A teenage boy will soon be released after years of intensive probation he served for killing his own father and his father’s friend in Flagstaff, Arizona, when he was just 8 years old. On Friday, his 18th birthday, he will sign paperwork that will make him a free man.
Because of his age of the time of the killings, the killer’s name has not been released.
In November 2008, the boy’s father Vincent Romero, 29, and Romero’s friend Timothy Romans, 39, were shot dead with a .22-caliber rifle, according to The Associated Press. Detective Debbie Neckel and Sgt. Lucas Rodriguez responded to the crime scene where they found the 8-year-old boy, who told them, “My dad, my dad. My dad's dead. I think my dad’s dead.”
The officers discovered the boy’s dead father on a staircase inside the home, and his friend Romans’ body outside on the porch. Neither officer thought that the child was responsible for the death of the two men. In fact, police eyed multiple suspects before it was revealed that the child did it. The child himself confessed to the killings.

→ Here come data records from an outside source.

[DD-r2SCAN] diamond cubic Si in Fd-3m, interstitial Ag, in its lowest form at each charge: isotropic principal value of the elastic dipole (positive if it expands the crystal) (charge +1, Fermi level at the valence band top) = 8.7 eV
[transition-state theory on optB88-vdW//r2SCAN+rVV10] hydroxylated monoclinic ZrO2(-111), with 4.5 bridging OH per nm², reaction [C4H9S]* + Ru(tmm)(CO)3 → [C4H9S]Ru(tmm)(CO)2* + CO (Ru(tmm)(CO)3 = tricarbonyl(trimethylenemethane)ruthenium) at a full inhibitor layer of butanethiol (bound by BuSH + OH* → C4H9S* + H2O; 3.0 per nm²), 1.33 nm² cell, gas at 10 Pa (remark: not checked against measurements; an unconfirmed saddle; with estimated vibrations): Arrhenius activation energy of the reaction from the adsorbed state (250 °C) = 1.64 eV, log10 of the rate constant of the reaction from the adsorbed state in s⁻¹ (250 °C) = -2.8, log10 of the reverse rate constant in s⁻¹ (250 °C) = 6.9, log10 of the reaction probability per collision (250 °C) = -12.3
[PBE0-D3(BJ)//ωB97X-D3(BJ)] gas-phase dissociative ionization e⁻ + SnH2(tBu) → SnH(tBu) + H⁺ + 2 e⁻ (remark: not checked against measurements): thermochemical threshold energy at 0 K = 15.68 eV
[harmonic transition-state theory on RPBE//rev-vdW-DF2] reaction Ta(N(CH3)2)2* + H* → Ta(N(CH3)2)* + HN(CH3)2* on Al-terminated Al3Ta(110) (remark: the saddle is only one stage's, and another may be higher; DFT didn't follow the whole path): log10 of the forward rate constant in s⁻¹ (200 °C, per site at unit coverages) = 4.5, log10 of the forward rate constant in s⁻¹ (300 °C, per site at unit coverages) = 6.2, log10 of the forward rate constant in s⁻¹ (400 °C, per site at unit coverages) = 7.4, log10 of the backward rate constant in s⁻¹ (300 °C, per site at unit coverages) = 4.2
[ωB97M-V//PBE0-D3(BJ)] gas-phase reaction [AlMe2Cl]2 → 2 AlMe2Cl: dissociation enthalpy at 298 K = 129.0 kJ/mol, Gibbs energy of reaction at 298 K and 1 bar = 72 kJ/mol, Gibbs energy of reaction at 500 K and 1 bar = 34 kJ/mol, Gibbs energy of reaction at 700 K and 1 bar = -3 kJ/mol
[HSE06] hexagonal La2O3, Si_i, atoms exchanged with reservoirs of the pure elements (remark: a lower state may be missing; not checked against measurements): formation energy with Fermi level in mid gap = -0.11 eV, most stable charge with Fermi level in mid gap = 4 e, formation energy with Fermi level at valence band top (charge +4) = -10.66 eV, formation energy with Fermi level at valence band top (charge +2) = -3.71 eV, formation energy with Fermi level at valence band top (charge 0) = 4.64 eV
[rev-vdW-DF2 on r2SCAN+rVV10 geometries] densified a-SiO2, reaction Si-O + HF → Si-F + H-O of one molecule with one Si-O bond, attack on the Si of an SiO4 unit at one 1.65 Å bond chosen for a low saddle point, leaving O shared by 2 Si with a bridging angle of 123° (remark: the same calculation in r2SCAN+rVV10 missed its lab check on reaction energies; the glass is a bond-switching model): reaction energy (from the free gas and the empty glass, negative if favourable) = -0.87 eV
[r2SCAN ΔSCF on r2SCAN+rVV10 geometries] amorphous HfO2 bearing 6.7 OH groups per square nanometer, O atom (bonded to O and 2 Hf of the surface) of adsorbed atomic O, adsorbate coverage of 0.84 per nm² (remark: its lab check passed, but had no case like this; one small patch, and a learned potential made the glass; a bond of the surface opens; less sure, as electrons probably drifted into a level that the hole pulls down): core-level O 1s binding energy (from the vacuum level of the adsorbate-free surface, calibrated to one measured line) = 536.44 eV, core-level O 1s binding-energy shift (relative to the substrate's own line) = 2.10 eV, final-state (screening) part of the O 1s shift (relative to the substrate's own line) = 0.27 eV
[r2SCAN] low-density amorphous structure of InGaZnO4 at 5.24 grams per cubic centimetre, O atom (bonded to 1 In, 1 Ga and 1 Zn; 2.54 Å from the defect) at interstitial H (charge -1; as a hydroxyl; nearest metals Ga at 2.5 Å, In at 2.6 Å, In at 2.8 Å, In at 2.8 Å and In at 3.1 Å) (remark: not checked against measurements; a learned potential made the glass; metals trap two of the electrons, and in HSE06 such forms are almost never as stable as charge +1; without the cell's charged background, about 0.2 eV higher per unit of positive charge; with the core hole its sign may differ): initial-state O 1s binding-energy shift (relative to its element's mean in the defect-free film) = -0.28 eV, initial-state O 1s binding-energy shift (relative to the same atom without the defect) = -0.14 eV
[DD-r2SCAN] zinc-blende BN, Cr_B, energetically preferred configuration in each charge state (remark: not checked against measurements): lowest principal value of the elastic dipole (positive if it expands the crystal) (charge 0) = 21.5 eV, middle principal value of the elastic dipole (positive if it expands the crystal) (charge 0) = 23.1 eV, highest principal value of the elastic dipole (positive if it expands the crystal) (charge 0) = 35.7 eV
[RPBE//rev-vdW-DF2] CH3N(C)CH2C(ads) → CH3N(C)CHC(ads) + H(ads) on the Ni(111) surface: activation barrier from the adsorbed reactant = 1.13 eV
[CCSD(T)//ωB97X-D3(BJ)] the gas-phase ligand exchange SiH2Cl2 + SiH2I2 → SiHCl2I + SiH3I (remark: not checked against measurements; its basis overbinds saddles with such heavy atoms, so the barrier is probably too low): activation enthalpy at 298 K (from separated reactants, singlet path) = 180.0 kJ/mol
[HSE06 on r2SCAN geometries] extra Ru atom in borophosphosilicate glass with 3 B and 2 P per 14 Si, charge q = 0, average of all cells (remark: not checked against measurements; the glass is a bond-switching model): barrier to migrate 10 Å from its lowest site = 1.87 eV
[RPBE//rev-vdW-DF2] Ir(CH2CHCH2)(CH2CHCH)* → Ir(CH2CHCH2)* + CH2CHCH* on Al/Ir-terminated IrAl(110): activation barrier from the adsorbed reactant = 1.16 eV
[LAK on r2SCAN geometries] amorphous In-Ga-Zn oxide (In:Ga:Zn = 1:1:4), Zn atom (bonded to 4 O; 3.23 Å from the defect) at an O vacancy holding two H (charge 0; as two H on metals; the missing O was bonded to 2 Ga and 1 Zn; nearest metals Zn at 1.9 Å, Ga at 1.9 Å, Ga at 2.1 Å, Ga at 3.0 Å and Ga at 3.1 Å) (remark: such values missed their lab check; a learned potential made the glass; includes a lasting rearrangement of the glass): quadrupole coupling C_Q of ⁶⁷Zn = 26.8 MHz
[CCSD(T)//ωB97X-D3(BJ)] gas-phase dissociative ionization e⁻ + CrO2Me2 → Cr(O)Me2⁺ + O + 2 e⁻ (remark: not checked against measurements; some of this molecule's thresholds have a large triples correction; spin-contaminated): thermochemical threshold energy at 0 K = 13.92 eV
[HSE06] HfSiO4 on Si(001), Hf atom (bonded to 5 O at 1.94 to 2.22 Å; 6.9 Å into the amorphous HfSiO4 from the interface) in a stack (remark: one small model of the interface): intrinsic-atomic-orbital (IAO) charge of Hf (ground state) = 1.67 e
[transition-state theory on ωB97M-V//r2SCAN+rVV10] GaAs(110), with one OH on each top Ga and one H on each top As, etch step *Ga + *AsH + HF(g) + HF(g) → *Ga-F + *AsH-H + HF(g) (HF splitting its H-F bond over Ga and AsH, with a second HF as the proton's relay), 1.35 nm² surface cell (remark: not checked against measurements; the products lie above the transition state; the surface is metastable, as it has a lower form): log10 of the rate constant of crossing the barrier in s⁻¹ (from the adsorbed state, 25 °C) = -28.5, log10 of the rate constant of crossing the barrier in s⁻¹ (from the adsorbed state, 250 °C) = -10.6, log10 of the rate constant of crossing the barrier in s⁻¹ (from the adsorbed state, 600 °C) = -1.0
[BEEF-vdW on rev-vdW-DF2 geometries] bare (0001)-oriented ruthenium surface, ordered monolayer of the carboxylic acid C3H6O2 (R-COOH → RCOO* + ½ H2, R = ethyl), 1-molecule cell, 3.97 molecules/nm² (remark: not checked against measurements): reaction energy per molecule (from the uncoated surface and the gas, negative if favourable) = -1.13 eV, work function of the uncoated surface = 5.23 eV
[B2GP-PLYP-D3(BJ)//ωB97X-D3(BJ)] gaseous HfF4(thf), name: tetrafluoro(tetrahydrofuran)hafnium (remark: not checked against measurements; the ion is at best metastable): anion vertical detachment energy = 1.71 eV
[r2SCAN-D4//ωB97X-D3(BJ)] reactant complex of the gas-phase oxidative addition Ru(dmbd)(CO)2 + H2O → RuH(dmbd)(OH)(CO)2, singlet; dmbd: 2,3-dimethylbutadiene (remark: not checked against measurements): enthalpy at 298 K relative to the separated reactants = -58.8 kJ/mol
[ωB97X-D3(BJ)] gaseous Te2⁺, doublet, cation of: ditellurium: Hirshfeld charge on each Te atom = 0.50 e, lowest Hirshfeld spin population on one Te atom = 0.24, highest Hirshfeld spin population on one Te atom = 0.76
[transition-state theory on PBEsol with r2SCAN+rVV10's prefactor] lone iridium adatom at a B step on Ir(111) whose edge has copper in every second site (remark: the same calculation in r2SCAN+rVV10 missed its lab check on barriers; the adatom is metastable, as it's lower once it enters or rearranges the surface; the added element's arrangement is assumed): rate per path of hopping on the terrace (25 °C) = 69000 s⁻¹, rate per path of hopping on the terrace (100 °C) = 2.3e+06 s⁻¹, rate per path of hopping on the terrace (250 °C) = 1.2e+08 s⁻¹, rate per path of hopping on the terrace (400 °C) = 1.1e+09 s⁻¹
[r2SCAN-D4//ωB97X-D3(BJ)] dissociative electron attachment to gas-phase MoHF5 yielding MoHF4⁻ + F (remark: not checked against measurements): thermochemical threshold energy at 0 K = 0.93 eV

"We had one focus — literally one focus — to get the name of the killer," Neckel told The Associated Press, expressing her shock when the killer turned out to be the boy. "It was supposed to be an adult. And we were supposed to go out and save the day and get (the boy) out of danger."
Neckel knew the child from the neighborhood. After his confession, she told The AP that she cried.
The only motive for the murders that police could come up with was the fact that he was allegedly spanked for neglecting to bring home a behavioral report from school. However, there was no conclusive evidence of abuse in the home.
CBS News reported that during the child’s confession, he said, “I think I shot my dad because he was suffering. […] I didn't want him to suffer."
There was reportedly no attorney for the child present during that confession.
Even though the boy, now a teen, will be off probation in a few days, he won’t be unsupervised. According to the Daily Beast, he will be in a foster home for the immediate future. Then, he will continue to undergo treatment until age 21.
"I can't give up on a kid," she said. "I hope that releasing him isn't the worst mistake ever made. But he was a little kid. You have to give him a chance."